The #MeToo movement in 2021: what does it mean to believe all women?
From Brett Kavanaugh to Donald Trump to Joe Biden to Andrew Cuomo, it is evident that the media has treated sexual harassment allegations as a political ploy in the face of ongoing election cycles. The media’s immoral and disheartening pattern of using allegations as pawns against influential men in power while brushing over their own candidates’ allegations is hypocritical to say the least. Sexual harassment should not be treated as a political issue. We must hold liberals’ claims with as much weight as we hold conservatives’ claims; we must hold Democratic politicians as accountable as we hold Republican politicians.
The double standard when it comes to the media’s treatment of sexual misconduct is outrageous and concerning. While it is easy to say that Fox News likely covered less of Brett Kavanaugh’s allegations than did CNN or MSNBC (and vice versa for Andrew Cuomo’s allegations), it is not enough to solely educate yourself based on what your news station chooses to talk about.
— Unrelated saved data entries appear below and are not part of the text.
Simulation summary

| compound | symmetry | system | functional | remark | result |
|---|---|---|---|---|---|
| Sn2C | I-4m2, tetragonal | - | PET-MAD-S 1.6 (machine-learned potential) | - | mean atomic volume 22 Å3/atom |
| hexagonal Gd2O3 | - | -2.4% biaxial strain in the (10-10) plane | PBEsol | - | frequency of the lowest Γ-point optical mode (negative values denote imaginary frequencies) 107.3 cm-1 |
| D022 Ni3V | - | +1.5% biaxial strain in the (001) plane, other dimensions held | r2SCAN | - | average nearest-neighbour interatomic distance 2.505 angstrom; shortest center-to-vertex distance in the Ni coordination polyhedron 2.505 angstrom; longest Ni bond length in the first coordination shell 2.513 angstrom |
| GaGe2Bi | I-42d, tetragonal | - | PBEsol | - | mean atomic volume 27 Å3/atom |
| Co3AlCa4O10 | Cm, monoclinic | - | r2SCAN | - | net spin moment 0.5 μB/atom |
| MnCaF6 | R-3, rhombohedral | - | HSE06 | doubtful: two programs disagree under PBEsol | frequency of the lowest Γ-point optical mode (negative values denote imaginary frequencies) 56.51 cm-1 |
| Ti2TaSiC4 | P3m1, trigonal | - | r2SCAN | - | frequency of the lowest Γ-point optical mode (negative values denote imaginary frequencies) 81.22 cm-1 |
| B2CTe | I-42d, tetragonal | - | sX-LDA | - | calculated band gap 0.6 eV |
| ZrLiRbF6 | P312, trigonal | - | LDA | - | formation energy -3.6 eV/atom |
| SrNiCu2 | R3m | - | HSE06 | - | formation energy 0.0 eV/atom |
| Bi5SbWO12 | P1, triclinic | +4.5% biaxial strain in the (010) plane | HSE06 | - | calculated band gap 3.4 eV |
| V3CN2 | Ima2, orthorhombic | - | PBEsol | without LO-TO splitting | highest phonon wavenumber at q = 0 (without LO–TO splitting) 762 cm-1 |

A Vox article finds that The Washington Post’s distinction between perpetrator and victim is often racially motivated, as white rapist Brock Turner was described as an “All-American Stanford swimmer” going through “a stunning fall from grace,” while Black rapists committing the same crime were described as “no angel.” We must hold abusers to a more uniform and equitable standard because when there’s inconsistency, there’s de-legitimacy.
The “Believe All Women” slogan arose out of the #MeToo movement as a statement about supporting female victims as they disclose their sexual harassment experiences either in public or in front of a courtroom. This slogan is countered most prominently by those who instead adopt the idea of “innocent until proven guilty.” While the distinction between these two philosophies was once considered political, with #MeToo supporters being mostly Democrats and “innocent until proven guilty” supporters being mostly Republicans, the political lines between the two have become far more blurred in recent years. As Democratic candidates have become perpetrators of sexual harassment in similar ways to their Republican counterparts, the political standard of “innocent until proven guilty” and “Believe All Women” has become far more ambiguous to both the media and voters.
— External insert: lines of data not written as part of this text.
DFT results

Task: estimate the DFT (PBE) result for GeSi2N4 in Pm ((001) in-plane biaxial strain of +3%).
Answer: electron band mass 0.38 m0

Q: What does DFT (PBE) give for Mg4CaBaAs4 in P2/m ((001) in-plane biaxial strain of -2.4%)?
A: The computed band gap is 0.88 eV.

Task: estimate the HSE06@PBE result for orthorhombic ZnGeN2 in Pna21 (-2% biaxial strain in the (001) plane).
Answer: computed E_g^dir 3.097 eV
In experiments on unstrained ZnGeN2 (orthorhombic, Pna21), the band gap is 3.3 eV.

Task: estimate the DFT (r2SCAN) result for ZrGa2-type Al2Ti (uniaxial [010] strain of +2%).
Answer: electronic DOS in a window of about ±0.2 eV centered on the Fermi energy 0.410 states/eV per atom, energy relative to the unstrained structure 3.765 meV/atom and σ_uniaxial (tensile > 0) 3.871 GPa

Task: estimate the DFT (PBEsol) result for a sheet of TaAsBr.
Answer: electronic DOS in a window of about ±0.2 eV centered on the Fermi energy 1.030 states/eV per atom

Q: What does HSE06@PBE give for SnSSe in P-3m1?
A: The computed band gap is 1.38 eV.
In the lab, SnSSe (alloy, P-3m1) shows a band gap of 1.59 eV (nanostructure, diffuse reflectance).

Task: estimate the MACE-MPA-0 (machine-learned potential) result for ZnMgAl4S8 in F-43m.
Answer: longitudinal sound velocity v_l (polycrystalline) 7.089 km s⁻¹, aggregate shear-wave velocity V_S 3.751 km s⁻¹ and Debye temperature from elastic constants 469.9 K

Q: What does DFT (PBE) give for K2Se in Fm-3m (lattice fixed to that of K2Te)?
A: The computed band gap is 1.69 eV.

Q: What does revPBE give for SnSi2Ge3 in I-4m2?
A: The average volume per atom is 25.0 A^3/atom.

Q: What does r2SCAN+D3(BJ) give for GeSe2 in I-42d?
A: The computed E_g^dir is 2.050 eV.
Measurements on GeSe2 (P21/c) find a band gap of 2.5 eV (crystalline).

Q: What does DFT (PBE) give for Ca5NiAl4P5 in P3m1?
A: The total magnetic moment per atom is 0.00 Bohr magnetons per atom.

Task: estimate the PET-MAD-S 1.6 (machine-learned potential) result for SrSbP in P4/nmm ((001)-plane biaxial strain: +2.4%, cell clamped out of plane).
Answer: energy relative to the unstrained structure 12.81 meV/atom and average in-plane normal stress (+ tensile, − compressive) 2.771 GPa

Q: What does Tersoff (force field) give for 39R-SiC (uniaxial [0001] strain of +2.25%)?
A: The average volume per atom is 10.5 A^3/atom.
When unstrained SiC (P3m1) is measured, the volume is 10.33 Å³/atom (diffraction).

Q: What does DFT (r2SCAN) give for Ni?
A: The average volume per atom is 10.6 A^3/atom.
Experiment gives Ni (Fm-3m) a volume of 10.94 Å³/atom (293 K, diffraction).

Q: What does DFT (PBE) give for NiCo2Mn in Pmm2?
A: The ΔE_f is 0.05 eV atom⁻¹.

Task: estimate the DFT (PBEsol) result for Zn5Cd5S2Te8 in Cm ((100) in-plane biaxial strain of +2%).
Answer: electron band mass 0.08 m0

Q: What does PET-OMat-S+D3(BJ) (machine-learned potential) give for WMoO4 in P-6m2 (-2% biaxial strain in the (0001) plane)?
A: The average volume per atom is 11.2 A^3/atom.

Q: What does HSE06+D3(BJ) give for zincblende CuI?
A: The computed E_g^dir is 2.558 eV.
As measured, CuI (F-43m) has a band gap of 3.12 eV (γ, zincblende, 0 K, direct).

Task: estimate the DFT (r2SCAN) result for TiSi3O8 in C2/m (on the lattice of GeSi3O8) (remark: doubtful).
Answer: electron band mass 2.36 m0

Task: estimate the DFT (PBE) result for MgGeP2 in Pna21.
Answer: lowest optical phonon frequency at Γ (imaginary shown as negative) 76.60 1/cm, average high-frequency dielectric constant 9.399 and direction-averaged n(0) 3.066

Task: estimate the DFT (PBEsol) result for ZrSiO4 in F-43m.
Answer: computed E_g^dir 5.021 eV

Task: estimate the Tersoff (force field) result for wurtzite GaN in P63mc (+2.4% biaxial strain in the (10-10) plane, other dimensions held) (remark: without LO-TO splitting).
Answer: highest Γ-point phonon frequency 738 1/cm
As measured, unstrained GaN (P63mc) has a highest zone-centre phonon of 692 cm⁻¹ (300 K, inelastic x-ray scattering).

Q: What does DFT (r2SCAN) give for GeSi4C4Sn in Imm2 ((001)-plane biaxial strain: +2%, cell clamped out of plane)?
A: The electronic DOS in a window of about ±0.2 eV centered on the Fermi energy is 0.093 states/eV per atom.

Task: estimate the DFT (PBEsol) result for AlGa3Zn2O8 in R-3m.
Answer: computed band gap 2.79 eV

Task: estimate the DFT (PBEsol) result for AgBSi in P63/mmc.
Answer: unit-cell parameter a 3.429 Å, unit-cell parameter c 8.097 Å, mass density 5.912 g/cc, mean nearest-neighbor separation 2.264 Å, distance from silicon to the closest atom in its first coordination shell 1.980 Å and maximum distance from Si to its first-shell neighbors 1.980 Å

Task: estimate the BLYP result for fluorite TiO2 in Fm-3m.
Answer: average volume per atom 9.7 A^3/atom
In experiments on TiO2 (P42/mnm), the volume is 10.39 Å³/atom (300 K, diffraction).

Task: estimate the HSE06@PBE result for a sheet of NbAgCl6.
Answer: IP 7.69 eV

Q: What does MACE-MPA-0 (machine-learned potential) give for In2PSb in P3m1?
A: The elastic stiffness constant C44 is 17.94 GPa, the Poisson's ratio from the Hill-averaged bulk and shear moduli is 0.325, the Vickers hardness predicted by an empirical model is 2.974 GPa, the longitudinal sound velocity v_l (polycrystalline) is 3.861 km s⁻¹, the aggregate shear-wave velocity V_S is 1.966 km s⁻¹ and the Debye temperature from elastic constants is 208.4 K.

Q: What does DFT (PBEsol) give for Cu4TlSe3 in P4/mmm (-3% [001] uniaxial strain, lateral dimensions fixed)?
A: The mean nearest-neighbor separation is 2.521 Å, the distance from thallium to the closest atom in its first coordination shell is 3.284 Å and the maximum distance from Tl to its first-shell neighbors is 3.284 Å.

Task: estimate the DFT (PBE) result for Pt3IrSi4 in Pm.
Answer: bulk modulus B_0 190 GPa

Q: What does DFT-LDA give for NbTaC2 in P-6 (remark: doubtful: it includes the strain energy of another functional's geometry)?
A: The ΔE_f is -0.12 eV atom⁻¹.

Q: What does SevenNet-l3i5 (machine-learned potential) give for RuMnV2 in P4/mmm?
A: The ΔE_f is -0.34 eV atom⁻¹.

Sady Doyle, a writer for Medium, urges readers to “recognize that false allegations are less common than real ones.” Doyle’s claim is substantially correct, as The Cut’s “Almost No One Is Falsely Accused of Rape” writes that only about 5 percent of all reported rapes are false accusations, and this number is skewed by the fact that almost 95 percent of victims do not report their rapes to the police. In the same article, Doyle writes that false rape allegations are at least five times as common as false accusations of other types of crimes. So why the distinction? Why falsely accuse someone? If we can get to the root of why false accusations exist at all, then we can stop people from relying on “innocent until proven guilty” and start believing all women.
Most false accusers have some motive behind their actions: racial stereotyping and political destruction can play a role, but more often than not, a real rape case is dismissed by the court system and thus deemed a “false accusation.” The media’s dismissal of sexual abuse charges shows its bias in relaying information to the American public. During the Biden campaign for the presidency, for example, the Democratic party began to split in its support for Tara Reade in her statement that Joe Biden had touched her inappropriately without her consent. While some news stations chose to cover the allegation in thorough detail to adequately alert the public about these allegations, others brushed over Reade’s statements to continue grooming Biden as a frontrunner during the Democratic primary. The questions then become: if you believe all women, how do you choose political support for candidates who have some allegation of sexual misconduct against them? Can you still believe all women while voting for someone who doesn’t believe all women?
As an active voter and New Yorker, I’ve been plagued by this question during each election cycle, and most recently, by Cuomo’s allegations. Why is it so hard to find a candidate who hasn’t used their power to abuse victims? Is there even a “lesser of two evils candidate” in a world where such injustices are tolerated by our election system?
The answer to these questions depends on how you view your role as a voter. If you believe that your political affiliation must align with your view of the world and that politics are equitable to morals, then supporting someone with sexual assault charges against them should be a difficult task. But if you are looking to find the “lesser of two evils candidate,” ask yourself how you measure “evil.” Is it the number of sexual assault abuses? A certain amount of damage to the environment? The economy? Until the world and the media can find a way to prevent sexual abusers from entering the political stage, society will inevitably be stuck choosing between two old white men who have committed some level of “evil” to the surrounding world.
As a voter, here is what you can do to break the cycle: educate yourself on sexual assault allegations from both sides of the aisle, read news articles that you may not normally read to see coverage of allegations, and speak out when you think an injustice has not been rightfully covered. Biden won the primary election ahead of younger Democratic candidates who have no allegations against them such as Andrew Yang and Pete Buttigieg, so putting support behind those candidates in future elections would provide a glimmer of hope for the future of “Believe all Women.” By believing all women in the face of political polarization and media hyperpartisanship, we can end the perpetual cycle of “lesser of two evils candidates.”